There is no elaborate epitaph, no carved imagery, no decorative border. Yet those sparse Latin characters, meaning roughly "and seven companions", mark something considerable: the memory of a Jesuit priest and the eight men who died with him.
The slab commemorates Fr. Nicholas Leynagh and his seven colleagues, all martyred in 1625. The Jesuits had been operating in Ireland under conditions of sustained legal hostility since the Elizabethan era, and by the early seventeenth century, practising Catholic clergy faced the constant threat of prosecution, imprisonment, or worse under the penal laws then in force.
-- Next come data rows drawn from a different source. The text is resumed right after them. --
We ran r2SCAN on HfV2B2 (space group I4/mmm, tetragonal) and found that its bulk elastic modulus is 227 GPa.
We ran r2SCAN on La3Pd4Zn4 (space group Immm, orthorhombic) and found that its bulk elastic modulus is 86 GPa.
We ran r2SCAN on Fe4AlSn (space group F-43m, cubic) and found that its bulk elastic modulus is 123 GPa.
We ran r2SCAN on Y3RuGe2 (space group Pnma) and found that its bulk elastic modulus is 80 GPa.
We ran r2SCAN on TlMgF3 (space group Pm-3m, cubic) and found that its bulk elastic modulus is 80 GPa.
When LiCaSb (space group Pnma, orthorhombic) is calculated with r2SCAN, the bulk elastic modulus is 38 GPa.
We ran r2SCAN+U on Sr2Cu2VF12 (space group P-1, triclinic) and found that its bulk elastic modulus is 56 GPa.
When TaNbO4 (space group C2/m) is calculated with r2SCAN, the bulk elastic modulus is 219 GPa.
When SrSbF5 (space group Pbcm, orthorhombic) is calculated with r2SCAN+rVV10, the bulk elastic modulus is 46 GPa.
Experiment gives CuMoO4 (α, P-1) a bulk modulus of 67 GPa (second-order Birch-Murnaghan fit, B' fixed at 4, high-pressure powder XRD). We ran r2SCAN+U on γ-CuMoO4 (space group P-1, triclinic) and found that its bulk elastic modulus is 96 GPa.
When ordered Zr0.8Ti0.2N (space group I4/m, tetragonal) is calculated with r2SCAN, the bulk elastic modulus is 263 GPa.
When Sr3ZnAs2O9 (space group P-3m1, trigonal) is calculated with r2SCAN, the bulk elastic modulus is 152 GPa.
We ran r2SCAN on Cr5Ga (space group P-3m1, trigonal) and found that its bulk elastic modulus is 108 GPa.
We ran r2SCAN on Sc3MnNi8 (space group R3m, rhombohedral) and found that its bulk elastic modulus is 158 GPa.
When CsBeScSe3 (space group Cmcm, orthorhombic) is calculated with r2SCAN, the bulk elastic modulus is 32 GPa.
When ScV2O6 (space group Cm, monoclinic) is calculated with r2SCAN+U, the bulk elastic modulus is 47 GPa.
We ran r2SCAN+rVV10 on CoSn3 (space group Cmce, orthorhombic) and found that its bulk elastic modulus is 68 GPa.
We ran r2SCAN on K5AgI4 (space group I4/mmm) and found that its bulk elastic modulus is 12 GPa.
When Cu2InGaTe4 (space group I-4, tetragonal) is calculated with r2SCAN+rVV10, the bulk elastic modulus is 55 GPa.
We ran r2SCAN on RbCuMnSe2 (space group I-4m2, tetragonal) and found that its bulk elastic modulus is 33 GPa.
We ran r2SCAN on TiSnO4 (space group Cmmm) and found that its bulk elastic modulus is 221 GPa.
When CuNbO3F (space group P-1, triclinic) is calculated with r2SCAN, the bulk elastic modulus is 108 GPa.
We ran r2SCAN on Sc5Bi3 (space group Pnma) and found that its bulk elastic modulus is 69 GPa.
We ran r2SCAN on Li3BP2O8 (space group P-1) and found that its bulk elastic modulus is 71 GPa.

The slab itself is modest in its dimensions, 1.19 metres above ground, 0.78 metres wide, and 0.12 metres thick, and its plainness may reflect the circumstances under which such a memorial could safely be made. The incised lettering is the whole of it; the restraint is itself a kind of record.
The graveslab sits to the west of the church porch within St. Mary's graveyard, and visitors who know what to look for will find it embedded directly in the ground rather than freestanding in the conventional sense.